The Communist Party of the United States of America (CPUSA) was formed on September 1, 1919, as a breakaway party from the Socialist Party of America following the success of the Russian Revolution. The CPUSA played an active role in labor unions for multiple decades and saw membership reach around 75,000 by 1938. Many communists were elected before World War Two and their most successful presidential ticket saw William Z. Foster receive 103,307 votes in the 1932 presidential election. However, following World War Two the CPUSA saw membership decline due to the Red Scare and government suppression to the point of less than 10,000 in 1957, with over 1,500 being FBI informants.
The CPUSA remained a small political force in the United States with their best presidential result following World War Two being 58,709 votes in 1976. The CPUSA lost its support from the Soviet Union in 1989, and saw further decline following the fall of the Soviet Union. The party has rarely run candidates since the 1990s.
However, in recent years the CPUSA has been more successful electorally. A member of the CPUSA served on the St. Louis Board of Aldermen from 1983 to 2002, Denise Winebrenner Edwards served on the Wilkinsburg, Pennsylvania city council from 1999 to 2010, and since 2019, and Wahsayah Whitebird has served on the Ashland, Wisconsin city council. Whitebird’s victory was rather impressive due to him defeating the president of the city council. Now the party is planning to start running candidates for office again starting with local elections in either 2022 or 2023. The CPUSA has also seen its membership increase in recent years with membership rising to between 5,000 and 10,000.
The party has decided to go in this direction due to the success of progressive organizations such as Our Revolution and DSA. The new guide by the CPUSA was drafted by the Political Action Commission on February 22, 2021, and was presented to the National Board on April 7.
The guide was welcomed by district leaders and has ten points of recommendation as follows:
“1. Include discussion on running candidates as part of the overall discussion on building the Party.
2. Have as a goal running where possible. especially in local elections. There should be collaboration between the National Party and the districts and clubs.
3. Possibly concentrate nationally on one or two candidates where we go all out to win and put resources into campaigns.
4. Develop guidelines for how to consider a candidacy and a collective process of deciding how, who, and where to run and carry out the effort. This should include connections to local struggles and relationship building. It also should include collaboration between local and national Party organization in decision making.
5. Develop a national platform which can be adapted to state/local conditions.
6. School for candidates: develop guidelines and work with candidates on how to run — Voter registration, education, engagement and turnout, fund-raising, status of public financing, social media, concentration, research, positions on issues, greater visibility (e.g., testifying at state and/or local public hearings), etc. — use 2021 to prepare and educate our candidates. It often takes running more than one time to get elected. We want to win, but running itself is a learning experience.

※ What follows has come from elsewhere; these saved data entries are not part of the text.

Heusler TiCu₂Al, -1% biaxial strain in the (110) plane / HISS / volume per atom 13.2 A^3/atom [expt.: unstrained TiCu2Al (Fm-3m): volume 13.66 Å³/atom (diffraction)]
In2BiSbS6 in Pmn21, +0.75% biaxial strain in the (100) plane / DFT (r2SCAN) / volume per atom 24.9 A^3/atom
Sr₂LaNi in P4mm, no. 99 / vdW-DF-cx / volume per atom 32.3 A^3/atom
ScAlSi in P6̄2m, no. 189 / PET-OMAD-S (machine-learned potential) / volume per atom 16.8 A^3/atom
MgHg2Se3 in P63mc / PET-MAD-S 1.6 (machine-learned potential) / volume per atom 28.7 A^3/atom
hexagonal perovskite barium nickelate, -3% uniaxial strain along [0001] / DFT-LDA / volume per atom 12.2 A^3/atom [expt.: unstrained BaNiO3 (P63/mmc): volume 13.20 Å³/atom (diffraction)]
Ti3Rh2CoAl3 in P-62m / DFT (PBEsol) / volume per atom 14.3 A^3/atom
IrNiCu in I4mm, no. 107, at 7.5 GPa / DFT-LDA / volume per atom 11.4 A^3/atom
MgCdZn2Se2S2 in C2 / hybrid DFT (HSE06) / volume per atom 23.6 A^3/atom
Fe₆CoNi₂Pd₃ in C2/m, no. 12 / PET-OMat-S (machine-learned potential) / volume per atom 12.6 A^3/atom
PtSiS₃ in C2/m, no. 12 / r2SCAN+rVV10 / volume per atom 20.9 A^3/atom
ordered BeTe₀.₇₅Se₀.₂₅ in Amm2, no. 38, +2% biaxial strain in the (010) plane / HISS / volume per atom 22.4 A^3/atom
sodium monouranate in I4/mmm, no. 139 / MACE-MPA-0 (machine-learned potential) / volume per atom 16.3 A^3/atom [expt.: Na2UO4 (Pccn): volume 14.49 Å³/atom (diffraction)]
Al₅N₂As₃ in R3m, no. 160 / optB88-vdW / volume per atom 17.8 A^3/atom
Hf₃Si₂ in P4/mbm, no. 127, -2% biaxial strain in the (110) plane / hybrid DFT (HSE06) / volume per atom 17.6 A^3/atom
InSn₂ in C2/m, no. 12 / DFT (PBEsol) / volume per atom 26.3 A^3/atom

7. Reestablish Progressive Public Officials, a network of those who hold elected and appointed public office who are in and around us, as a way of mutual support and action on policy.
8. Hold a discussion on voter suppression, which would include the question of voter intimidation and develop a program to democratize our election laws.
9. Study where are the main local elections we can run in 2022 and 2023.
10. Maintain the sub-committee on Communist candidates as part of the Political Action Commission to help carry out these recommendations.”